Friday, February 10, 2017

Profile Essay Rough Draft

Shannon Krenik
Professor Maltman
ENG 1101-03
February 5th, 2017

A Man and His Garden

            Turning your passion into a reality is challenging but not impossible. That was my goal for this profile essay, I sent out on a quest to find someone that didn’t think that their job could make it in this world but succeeded with his passion in hand.
            The man with a garden has combed back white side hair and is about half bald on the top of his head and wears bland colored clothing. I noticed his nose is thinner from the inner ends of his eyes and extends down into an arrow shape, he also has dark blue eyes like the bottom of the sea. This man is Steven Ruse, he grew up in Deephaven, MN, graduated with a BA Degree from St. Olaf College and studied for a Masters Degree in Horticulture. When he was a young boy growing up in the suburbs of Minnesota, he had a passion for the outdoors. His first job was at eleven years old delivering newspapers then moved on to mowing lawns. By the time he was fourteen, he had his own lawn mowing service, most of his customers were friends of his parents. Right then and there, Steve knew he had started something that he loved. When college rolled around, he got a job around some of the estates in Minnetonka, MN, while working for them, he saw for the first time, the art of gardens. Later in college, he met people through the Minnesota Landscape Arboretum where he did his research and after talking with them, he came to realize this is something he wanted to do and was passionate for.
            Any job you dream of having doesn’t always come true to your liking, you may get close but not the way you hoped or you just give up all together and be stuck in a rut of disappointment in yourself and the job you found but Steve Ruse got the dream job he always wanted because he never gave up hope.
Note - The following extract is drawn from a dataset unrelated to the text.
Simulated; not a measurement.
{"formula": "Ba2CuSi2O7", "space_group": "P-42_1m", "property": "core-level shift in X-ray photoemission", "of": {"line": "Si 2p", "reference": "silicon, in space group 227"}, "method": {"name": "r²SCAN without spin–orbit coupling, with a core electron taken out of one atom in a supercell of 48 atoms, and the valence electrons relaxed (ΔSCF). Our own script subtracts the reference crystal's result", "program": "VASP 6.6.1, with our DFT code and pydefect 0.10.1 for a charged supercell's images", "known_error": "Our only tests on magnets were ten lines of Fe, Co, Ni, NiO, Co₃Sn₂S₂, CuBi₂O₄ and VN (to which r²SCAN gives moments), of which divalent Cu's lay 1.5 eV below the measured one, and the others from 0.7 below to 0.4 above, while in ionic oxides without moments most lines were about 1 eV too high."}, "notes": ["The spins were started in the crystal's antiferromagnetic order. The reference, silicon, is calculated with no moments allowed, so any shift includes what the moments themselves do.", "The hole leaves the supercell charged. The screening part includes a correction of +0.69 eV for its periodic images, with the electrons' permittivity of 3.1 to 3.5 that our DFT code gives in PBEsol+U.", "Where Si is bonded to oxygen or fluorine, as here, its line is less sure than usual. In our tests on oxides, a second code's shifts differed from VASP's by 0.3 to 0.5 eV.", "Counted from the valence band's top, as the known error's measurements of such crystals are too, a shift tells as much of that top as of the atom's charge. Counted from the Fermi level, as most spectra are, the line would lie higher by up to that top's real distance from the conduction band. The top is r²SCAN's, whose error differs between kinds of state, so a small shift between two crystals with unlike tops may be the functional's.", "The reference is counted from its valence band's top, so the shift is higher than it would be from its Fermi level, by up to its gap. The reference's hole is corrected for its periodic images, and that is subtracted with it.", "A positive shift is a higher binding energy than the reference's. The initial-state part is from the level's depth in the ground state, and the screening part is positive where the hole is screened less well than in the reference. Satellites, vibrations and surfaces are left out.", "The level's depth is from the crystal's own cell, and the screening part from two runs of the supercell with the same settings, with the hole and without. There the hole's atom is a species of its own, and the others may have softer PAW files.", "The reference was calculated at its measured structure.", "The remaining notes are on the crystal's structure and ground state.", "r²SCAN can choose the wrong magnetic order, or give one to a crystal that really has none."], "caution": "The crystal's structure or ground state is in some doubt; see the notes after the results.", "values": {"binding_energy_from_the_valence_band_top_eV": 99.69, "binding_energy_shift_eV": 0.9, "initial_state_part_eV": -1.14, "screening_part_eV": 2.04, "counted_from": "the valence band's top", "reference_counted_from": "the valence band's top"}, "structure": {"cell": {"a": 8.331, "c": 5.28}, "sites": [["Ba", "4e", 0.1671, 0.6671, 0.4918], ["Cu", "2a", 0, 0, 0], ["Si", "4e", 0.3658, 0.8658, 0.0235], ["O", "2c", 0, 0.5, 0.8716], ["O", "4e", 0.3662, 0.8662, 0.72], ["O", "8f", 0.0788, 0.1974, 0.846]], "relaxed_in": "r²SCAN", "starting_structure": "a measured one from the Crystallography Open Database"}, "ground_state": {"method": "r²SCAN", "program": "our DFT code", "energy_above_hull_meV_per_atom": 25, "magnetic_order": "antiferromagnetic"}, "notes_on_the_results": {"notes": ["The remaining notes are on the crystal's structure and ground state.", "Without a U, the gap in r²SCAN of a compound with moments on an open d shell can be several times too narrow."]}, "run_times": {"this_property": ["Our DFT code, PBEsol+U DFPT permittivity and Born charges with their ground state (24 atoms, 54 k-points, further k-points of its own for the field's response, spin-polarised): 58 s on 16 vCPUs (AMD EPYC).", "pydefect, image-charge correction, 2 runs: 1 to 2 s each on 4 vCPUs.", "Our DFT code, r²SCAN DFPT permittivity and Born charges with their ground state (2 atoms, 9×9×9 k-mesh, further k-points of its own for the field's response): 3 s on 4 vCPUs (AMD EPYC).", "Its runs, timed or not, include those on its reference."]}}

People told him it won’t work and he even thought to himself it wouldn’t work out but he put those thoughts aside and made it a reality.  “I think the feathers in my hat, I gotten through the years the satisfaction of making a garden, being outside, doing what I really like to do and making a living at it, that’s a luxury, you just feel not only a luxury but a situation where you’re lucky to be in that. You can be in a job you like and be around people you like, just make a go for it.” His dream job was to be able to design gardens, so his love for the outdoors and a little creativity, he made it possible and made the life he wanted come true.
  “I think a lot of people have the idea and over the last couple of decades that they don’t have a connection to the environment and they spend a lot of their time going to their jobs, back to their houses, looking at electronics, you know, they have no connection to their mediate surroundings and to have something of beauty where you can create to make an issue or reason for them to come out, open the door, step outside and just wonder at what is right there.” Steve Ruse explained this in a way that opened my eyes, there is more to life than the normal setting. I would agree with these words of wisdom because this is what our world has come too nowadays. Everyone gets up, goes to a job that pays the bills and comes back home to the electronics. No one has a connection with the outside world and what it’s like to see something grow into such a beauty, we just let it slip through our fingers as days go by.
I had to ask him one last question and it surprised me of the history and the meaning of the name, I never knew. “I named my company after a plant that’s called Heliotrope and the reason being is that it’s a plant that doesn’t survive our winters so it needs protection which any business does and it’s very fragrant, I liked fragrant plants ones that have a sweet aroma. Heliotrope has a sweet vanilla like a cherry pie aroma you might say, but it’s also from a stand point of what the word means. It has a Greek root, goes back to two words that are Greek. One is Helios which is the Greek word for sun and the other one is trope. It’s a scientific botanical term and it’s a stimulus that, for example, why do roots grow into the ground rather than go up in the sky. So it’s a stimulus of something towards a plant that makes it survive. A heliotrope is a stimulus toward the sun and that is what gardeners are, they go out, work when the sun comes up, follow the sun and work till the sun goes down. That is the meaning of heliotrope.” Before I asked him, I didn’t know a thing about this type of plant, now it makes me want to smell it or plant it, to be able to smell that sweet aroma of vanilla and cherry pie he was talking about. I want to be able to sense it for myself because I can only imagine that sweet fragrance.
            I learned many things from Steve Ruse, one, to never give up on the dream your wishing of having. Instead of thinking about it and longing for it to come true, go out and experience that dream and tell yourself “I don’t want to be stuck doing the same old thing every day, I want to go out and be free!” and do not listen to the people that think it won’t work or your making a mistake, otherwise you will second doubt yourself and it will never come true. Second, I learned the meaning of the word heliotrope, it fascinates me how that came about and the sweet aroma it gives. Steve Ruse is a very smart man and he is also a funny one but when it comes to his work, you can tell he’s very passionate in what he does and make sure everything is perfect in his art of the garden world.